Davidson, 47, takes it all in stride. He has been too busy to do otherwise—reading and casting plays on both coasts, overseeing several experimental and educational projects in L.A., preparing to film Zoot Suit (one of his few Mark Taper hits that bombed in New York) and overseeing his most recent production, The Lady and the Clarinet by Michael (The Shadow Box) Cristofer. For his shows, Davidson has cast some of the biggest names in Hollywood—Jack Lemmon, Carroll O’Connor, Judd Hirsch, Sandy Duncan, Valerie Harper and Walter Matthau. This spring he will direct Neil Simon’s comedy The Curse of Kulyenchikov.

For a kid from Brooklyn who hammed it up even at his stage debut—his bar mitzvah—it’s not bad. “I stood up in front of all those people,” Gordon remembers of that solemn occasion when he was 13, “and looked down at my brother Robert, who was scratching his nose, and burst out laughing.” His father, Joe, taught theater for 46 years at Brooklyn College. His mother, Alice, was a concert pianist who gave up her career to raise her children.

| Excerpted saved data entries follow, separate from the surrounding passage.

Q: What does ML-HSE06 give for TlThVTe5 [Pmma]?
A: The estimated band gap is 0.00 eV.

Q: What does ML-HSE06 give for Al7In5Sb10N2 [I41/acd]?
A: The estimated band gap is 0.34 eV.

Q: What does ML-DD-r2SCANH with spin-orbit coupling give for H4SiTiO6 [Pmn21]?
A: The estimated band gap is 6.98 eV.

Task: estimate the ML-HSE06 result for Cs2AsBr5 [P3121].
Answer: estimated band gap 3.20 eV

Task: estimate the ML-HSE06 result for EuSn2Br6 [R-3m].
Answer: estimated band gap 1.77 eV

Q: What does ML-HSE06 give for Ba2OSb [P21/c]?
A: The estimated band gap is 1.25 eV.

Q: What does ML-HSE06 give for In5PbSb3Te [P1]?
A: The estimated band gap is 0.21 eV.

Q: What does ML-HSE06 give for KBa2ReN4 [P21]?
A: The estimated band gap is 3.21 eV.

Task: estimate the ML-HSE06 result for AcY2Te [P4/nmm].
Answer: estimated band gap 0.00 eV

Task: estimate the ML-HSE06 result for Rb2Ge(O2)2 [C2/m].
Answer: estimated band gap 4.93 eV

Q: What does ML-DD-RSH-CAM with spin-orbit coupling give for PbZr3O7 [P21/m]?
A: The estimated band gap is 4.82 eV.

Q: What does ML-HSE06 give for BaGd2S4 [P2/m]?
A: The estimated band gap is 2.51 eV.

Task: estimate the ML-HSE06 result for RbNa2SnF8 [P2/m].
Answer: estimated band gap 4.51 eV

Task: estimate the ML-HSE06 result for LiYCl4 [I41/a].
Answer: estimated band gap 5.99 eV

Task: estimate the ML-HSE06 result for IrBi2NbTe2O10 [P-1].
Answer: estimated band gap 2.16 eV

Task: estimate the ML-HSE06 result for La2Zr3In4Sb2Pd6 [I-42m].
Answer: estimated band gap 0.24 eV

Q: What does ML-HSE06 give for Ag2Hg7Sb8I6 [C2/m]?
A: The estimated band gap is 1.19 eV.

Q: What does ML-DD-r2SCANH with spin-orbit coupling give for Ba4La7HfTi4AsS23 [Pmn21]?
A: The estimated band gap is 1.91 eV.

Task: estimate the ML-HSE06 result for Pd3GeN16F48 [R3m].
Answer: estimated band gap 2.84 eV

Q: What does ML-HSE06 give for LiPb3SiS4Br3 [P63]?
A: The estimated band gap is 3.40 eV.

Q: What does ML-HSE06 give for Cs3K4Rb3Tl4Br14 [P1]?
A: The estimated band gap is 4.33 eV.

Q: What does ML-HSE06 give for TlAsCl4 [Pbcm]?
A: The estimated band gap is 4.07 eV.

Q: What does ML-GW (G₀W₀@r2SCAN) give for Ca2OF2 [P21/c]?
A: The estimated band gap is 7.19 eV.

Task: estimate the ML-HSE06 result for (NH4)2PO3F·H2O [P21/c].
Answer: estimated band gap 7.11 eV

A high school valedictorian, Gordon entered Cornell on an engineering scholarship but lost interest and switched to drama. There he also met a Vassar student named Judith Swiller, now his wife of 22 years and an independent publicist who often represents L.A.’s rival Shubert Theatre. She jokingly recalls their first date: “He was an hour late and he lived around the corner. I should have known.” After the wedding and a honeymoon in Puerto Rico (Judi went on a game show and won $500 for the trip), the couple settled in New York, where Gordon had a temporary job as an off-Broadway stage manager and Judi worked full-time at Charm magazine for $45 a week. “We didn’t know we were starving,” she explains. “We were just two kids from Brooklyn who thought we had it made—we lived in Manhattan.” In 1964 Davidson got his first break when John Houseman invited him to UCLA to work on a production of King Lear. Three years later the Taper opened and Gordon was named director.

Today the Davidsons live in a comfortable four-bedroom hillside house in Santa Monica with their children, Rachel, 14, and Adam, 16. A former garage is now divided into Gordon’s office and a guest room, which the kids refer to as the “Hotel Davidson.” Mark Medoff, author of Children of a Lesser God, stayed so long they forgot he was just visiting. “Gordon is a driven man,” says Judi. “But for him it’s fun. He’s a kid who doesn’t know what ‘enough’ means.” But when Gordon suggests that his family is just like any other, Adam laughs, “How many dads do you know who come home with three guys and say, ‘I’d like you to meet Hank Fonda, Chuck Heston and Greg Peck’?”